The West must take Russia’s shadow war seriously

The West must take Russia’s shadow war seriously


While the West has supported Ukraine in its defense against Russian aggression, the United States and our European allies have taken care so far to avoid direct confrontation with Russia. Russia has not been so cautious.

A few weeks ago, the U.S. Helsinki Commission, an independent government agency led by members of Congress, held a hearing on Russia’s shadow war on NATO that cataloged many of these incidents. The threat is known, yet many U.S. political actors and the public at large seem unconcerned or unaware yet of its size and scale. Political leaders in Europe are also split on how to counter it, with some leaders pushing for a more aggressive response, while others urge caution.

The pace has ramped up, but Vladimir Putin’s Russia has been engaged in this type of warfare against the West for two decades.

In 2007, after Estonia removed a Soviet war monument from downtown Tallinn, Russia conducted a massive cyberattack, paralyzing the country’s internet infrastructure for three weeks. In 2011, Russian intelligence reportedly blew up an ammunition storage facility in Bulgaria, causing the evacuation of an entire town. The Czech Republic has accused Russia of several cyberattacks and the 2014 explosion of two munitions depots in Vrbetice, which killed two and caused $42.5 million in damage. In 2015, Russian agents tried to kill the owner of a Bulgarian arms factory with poison, a tactic Putin has also used to target many Russian dissidents at home and abroad.

One reason Russia has been so successful is the variety of tactics and targets across a range of countries and time. This has made it harder for the West to get a collective sense of the magnitude.

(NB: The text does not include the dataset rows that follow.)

0.6801, 0.6258, 0.9755], ["P", 0.3115, 0.5522, 0.6859], ["O", 0.1244, 0.1308, 0.4386], ["O", 0.1237, 0.6251, 0.9772], ["O", 0.3768, 0.1354, 0.5104], ["O", 0.1296, 0.2153, 0.961], ["O", 0.7436, 0.3094, 0.4909], ["O", 0.8036, 0.374, 0.7138], ["O", 0.6706, 0.1891, 0.9255], ["O", 0.6861, 0.4551, 0.5542], ["O", 0.3047, 0.1627, 0.7573], ["O", 0.5066, 0.79, 0.9543], ["O", 0.5803, 0.0756, 0.533], ["O", 0.4181, 0.8966, 0.8963], ["O", 0.8612, 0.4515, 0.805], ["O", 0.9061, 0.2314, 0.8172], ["Si", 0.4345, 0.908, 0.9444], ["O", 0.4582, 0.0111, 0.7766], ["O", 0.8824, 0.757, 0.9657], ["O", 0.6313, 0.965, 0.7054], ["Si", 0.7544, 0.074, 0.9137], ["Si", 0.6246, 0.8391, 0.6845], ["O", 0.3393, 0.8079, 0.605], ["O", 0.2105, 0.5382, 0.5924], ["O", 0.0158, 0.8231, 0.792], ["O", 0.5247, 0.2955, 0.9654], ["O", 0.3044, 0.6854, 0.5458], ["O", 0.5571, 0.1445, 0.4578], ["O", 0.4809, 0.1292, 0.7151], ["P", 0.3832, 0.179, 0.6177], ["O", 0.5715, 0.3612, 0.6991], ["O", 0.6859, 0.1906, 0.7378], ["O", 0.2061, 0.4803, 0.6847], ["O", 0.2611, 0.5103, 0.8591], ["O", 0.6752, 0.1505, 0.6629], ["P", 0.9829, 0.3023, 0.6294], ["O", 0.6249, 0.4029, 0.9112], ["O", 0.8737, 0.8719, 0.4417], ["P", 0.2224, 0.2861, 0.9374], ["O", 0.3617, 0.5708, 0.7292], ["P", 0.2984, 0.554, 0.5602], ["O", 0.6871, 0.9734, 0.8888], ["Si", 0.3513, 0.6588, 0.7671], ["Si", 0.6738, 0.5274, 0.595], ["Si", 0.4528, 0.8017, 0.863], ["O", 0.7061, 0.8246, 0.6446], ["P", 0.6419, 0.3097, 0.9446], ["O", 0.0509, 0.5064, 0.8951], ["P", 0.6306, 0.6435, 0.4809], ["O", 0.303, 0.912, 0.6758], ["O", 0.0242, 0.9737, 0.4763], ["Si", 0.8835, 0.8772, 0.798], ["O", 0.6141, 0.4377, 0.6269], ["O", 0.3832, 0.4882, 0.4618], ["Si", 0.6128, 0.4022, 0.8628], ["O", 0.086, 0.401, 0.8257], ["O", 0.8033, 0.8346, 0.7605], ["O", 0.4364, 0.2871, 0.6381], ["O", 0.3111, 0.7514, 0.4636], ["O", 0.8483, 0.2597, 0.6248]]}, "definitions": "The barrier for holes is the channel's valence edge less the insulator's, and that for electrons is the insulator's conduction edge less the channel's. By our own rule, the glass's valence edge passes over one filled level for every 20 anions, which in oxides usually puts it 0.2 to 0.7 eV under the highest, and with nitrogen can put it further. Its conduction edge passes over up to as many empty levels that are spread over fewer than ten atoms.", "run_times": ["r²SCAN and HSE06 on the channel's crystal in our DFT code (8 atoms): 46 s on 16 vCPUs (Intel Xeon).", "melt, quench and vibrations of the glass with PET-MAD, 6 runs (124 atoms): 1,257 to 6,115 s each on 4 vCPUs (AMD EPYC, Intel Xeon).", "r²SCAN relaxation of the glass in our DFT code, 6 runs (124 atoms): 129 to 330 s each on 16 vCPUs (AMD EPYC, Intel Xeon).", "levels of the glass in our DFT code, once with HSE06 and twice with dielectric-dependent PBE0, 6 runs (124 atoms): 301 to 378 s each on 16 vCPUs (AMD EPYC).", "melt and quench of the insulator on the channel with PET-MAD, 10 runs (255 atoms): 1,343 to 5,840 s each on 16 vCPUs (AMD EPYC).", "r²SCAN relaxation of the stack in our DFT code, 10 runs (255 atoms): 295 to 1,275 s each on 16 vCPUs (AMD EPYC, Intel Xeon)."]}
{"broken": {"N–H": 1}}, "neighbours_Å": "H 1.56, N 1.82, N 2.01, N 2.02", "guest's_Bader_charge_e": 2.42, "cell's_moment_μB": 0, "film's_strain_energy_eV": 5.85, "atoms_within_3.6_Å_of_the_guest_xyz": "H 1.36 -0.63 0.42; N -0.07 1.08 -1.47; N -1.43 1.23 0.68; N -1.63 -1.19 0.02; H 0.70 1.03 2.26; Si -1.48 1.95 -0.94; H -1.22 1.89 1.42; Si -2.35 -0.16 1.25; Si -0.08 0.21 -2.94; Si -2.48 -0.71 -1.51; C -1.23 -1.25 -2.76; Si 0.03 0.19 3.30; H 1.66 -1.16 2.65; H -0.79 -2.18 -2.41; H 2.35 -2.28 0.98; N 0.78 -1.35 3.11; C -1.81 -0.16 2.96; Si -1.83 -2.98 0.35; N -0.37 -3.30 1.16; H 2.15 -0.73 -2.74"}, "highest_top": {"distance_from_the_lowest_site_Å": 8.9, "film's_bonds_changed_since_then": {"broken": {"Si–C": 1, "Si–H": 1}, "made": {"N–H": 1}}, "neighbours_Å": "H 1.57, C 1.97, Si 2.30, C 2.51", "guest's_Bader_charge_e": 2.26, "cell's_moment_μB": 0, "lowest_empty_level": {"over_the_film's_valence_edge_eV": 0.76, "share_on_the_guest": 0.08}, "film's_strain_energy_eV": 5.97, "atoms_within_3.6_Å_of_the_guest_xyz": "H -0.69 0.23 1.38; C 1.10 1.03 -1.27; Si 0.80 -1.79 -1.20; H -1.41 1.77 -0.42; C -1.32 -1.51 -1.50; C -1.66 1.70 -1.49; Si -0.10 1.77 -2.52; Si -2.49 0.10 -1.91; Si 1.91 2.56 -0.47; Si 2.50 0.23 -2.20; H -1.33 -1.77 -2.57; H -0.09 3.30 0.89; H -3.34 -0.73 0.90; H 3.09 0.14 1.83"}, "hops": [{"top_eV": 2.03, "top_is": "the highest point of a pull or a band, as no saddle converged", "neighbours_at_the_top_Å": "H 1.54, N 1.93, N 2.02, N 2.44", "next_site_eV": 0.01, "neighbours_there_Å": "H 1.56, N 1.82, N 2.01, N 2.02", "guest_moves_Å": 0.0, "film's_largest_move_Å": 1.2}, {"top_eV": 2.92, "neighbours_at_the_top_Å": "H 1.67, N 2.04, N 2.07", "next_site_eV": 1.36, "neighbours_there_Å": "N 2.06, N 2.18", "guest_moves_Å": 1.4, "film's_largest_move_Å": 2.7, "lesser_sites_passed": 1}, {"top_eV": 2.73, "neighbours_at_the_top_Å": "H 2.07", "next_site_eV": 1.69, "neighbours_there_Å": "N 2.08, N 2.29", "guest_moves_Å": 4.3, "film's_largest_move_Å": 1.2}, {"top_eV": 2.96, "neighbours_at_the_top_Å": "none (the nearest is H at 2.71)", "next_site_eV": 1.55, "neighbours_there_Å": "N 2.01, N 2.18", "guest_moves_Å": 6.6, "film's_largest_move_Å": 1.2, "lesser_sites_passed": 4}, {"top_eV": 2.62, "neighbours_at_the_top_Å": "C 2.38", "next_site_eV": -0.02, "neighbours_there_Å": "C 2.01, N 2.10, C 2.32, Si 2.41, Si 2.65", "guest_moves_Å": 3.2, "film's_largest_move_Å": 2.1, "lesser_sites_passed": 5}, {"top_eV": 2.99, "neighbours_at_the_top_Å": "H 1.57, C 1.97, Si 2.30, C 2.51", "next_site_eV": 0.96, "neighbours_there_Å": "C 2.04, C 2.07, N 2.18, C 2.21", "guest_moves_Å": 2.7, "film's_largest_move_Å": 2.9, "lesser_sites_passed": 6}], "film's_bonds_changed_at_the_end": {"broken": {"Si–C": 4}, "made": {"Si–Si": 1, "Si–N": 1, "Si–C": 1, "N–H": 1}}, "lasting_change_in_the_film_eV": 3.95}}}, "doubts": ["Some of these results are doubtful; see the notes after them."], "notes_on_the_results": {"doubts": ["In the single step over the highest top in cell 3, one of the film's atoms moves 3.2 Å, and the guest only 0.4 Å. That may be what frees the guest, or a lower chain may avoid it.", "In cell 4 the guest leaves the film damaged, so a lower way probably exists, which may be a collective one."]}, "run_times": ["further relaxations at one charge, in r²SCAN at the searches' cutoff, in our DFT code, 4 runs (141 atoms): 702 to 1,109 s each on 8 vCPUs (AMD EPYC).", "a stretch of the search for hops, in r²SCAN at the searches' cutoff, in our DFT code, 24 runs (141 atoms): 1,614 to 8,139 s each on 8 vCPUs (AMD EPYC, Intel Xeon).", "searches for saddles and their ends with a learned potential, and not DFT, 8 runs (141 atoms): 486 to 718 s each on one shared H100.", "saddles from proposed paths, in r²SCAN at the searches' cutoff, in our DFT code, 4 runs (141 atoms): 1,665 to 3,335 s each on 8 vCPUs (AMD EPYC, Intel Xeon).", "single points in r²SCAN, with the search for lower states, in our DFT code, 14 runs (140 to 141 atoms): 26 to 757 s each on 8 vCPUs (AMD EPYC, Intel Xeon).", "single points in r²SCAN, then r²SCAN+rVV10, then PBEsol, with the search for lower states, in our DFT code, 11 runs (141 atoms): 56 to 178 s each on 8 vCPUs (AMD EPYC).", "single points in HSE06, then DD-PBE0, with the search for lower states, in our DFT code, 11 runs (141 atoms): 12 to 26 s each on one H200.", "relaxations of the film with the guest taken out, in r²SCAN at the searches' cutoff, in our DFT code, 4 runs (140 atoms): 181 to 547 s each on 4 vCPUs (AMD EPYC, Intel Xeon).", "single point with r²SCAN, then the RPA, in our DFT code, 3 runs (141 atoms): 38 to 43 s each on one H200."]}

that we taught to copy the potential, which then refined the lowest. All structures are closed shells, so no path by way of radicals, or of the solid's own electrons and holes, was searched.", "structures_and_vibrations": "B3LYP-D4 in PySCF, in a C-PCM continuum of water with SMD's radii (but at least 2 Å for metals), then converged the lowest candidates, followed each saddle downhill to both its ends by relaxations in short steps, and gave the vibrations, by differences of its forces. Its basis is def2-SVP on H to F, and def2-TZVP on heavier atoms without the main groups' f functions, with diffuse functions on N, chalcogens and halogens. Every structure, vibration and energy here is from DFT or beyond. B3LYP-D4 can misjudge two unlike saddles by 30 kJ/mol against ωB97M-V, so one that it passed over may be lower in that method.", "energies": "Final energies are single points by PySCF, in the def2-TZVPD basis with density fitting, in SMD's continuum of water at 25 °C, with SMD18's radii for Br and I and at least 2 Å for each metal. Elements past Kr have def2's scalar-relativistic core potentials, and there is no other relativity, no spin–orbit coupling and no counterpoise correction. The second continuum is C-PCM, with 1.2 times the van der Waals radii (1.32 Å for H, and at least 2.4 Å for metals) and no surface tensions. The values in a vacuum are on the same structures. There most ions with two or more negative charges don't bind their last electrons, which only the basis holds in. CCSD(T) is a composite estimate of its basis limit in a vacuum, with ωB97M-V's solvation energy added: Hartree–Fock in quadruple zeta, MP2's correlation extrapolated from triple and quadruple zeta (both by PySCF), and Psi4's DLPNO-CCSD(T)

That is changing. Heavy sanctions and closer scrutiny of Russia since its full-scale invasion of Ukraine in 2022 have hampered Russia’s traditional approach of relying mostly on its own spies secretly living in foreign countries. It has become much harder for Russian agents to move undetected across the continent. This, however, has only led Russia to take more creative approaches, and the internet has offered an open door.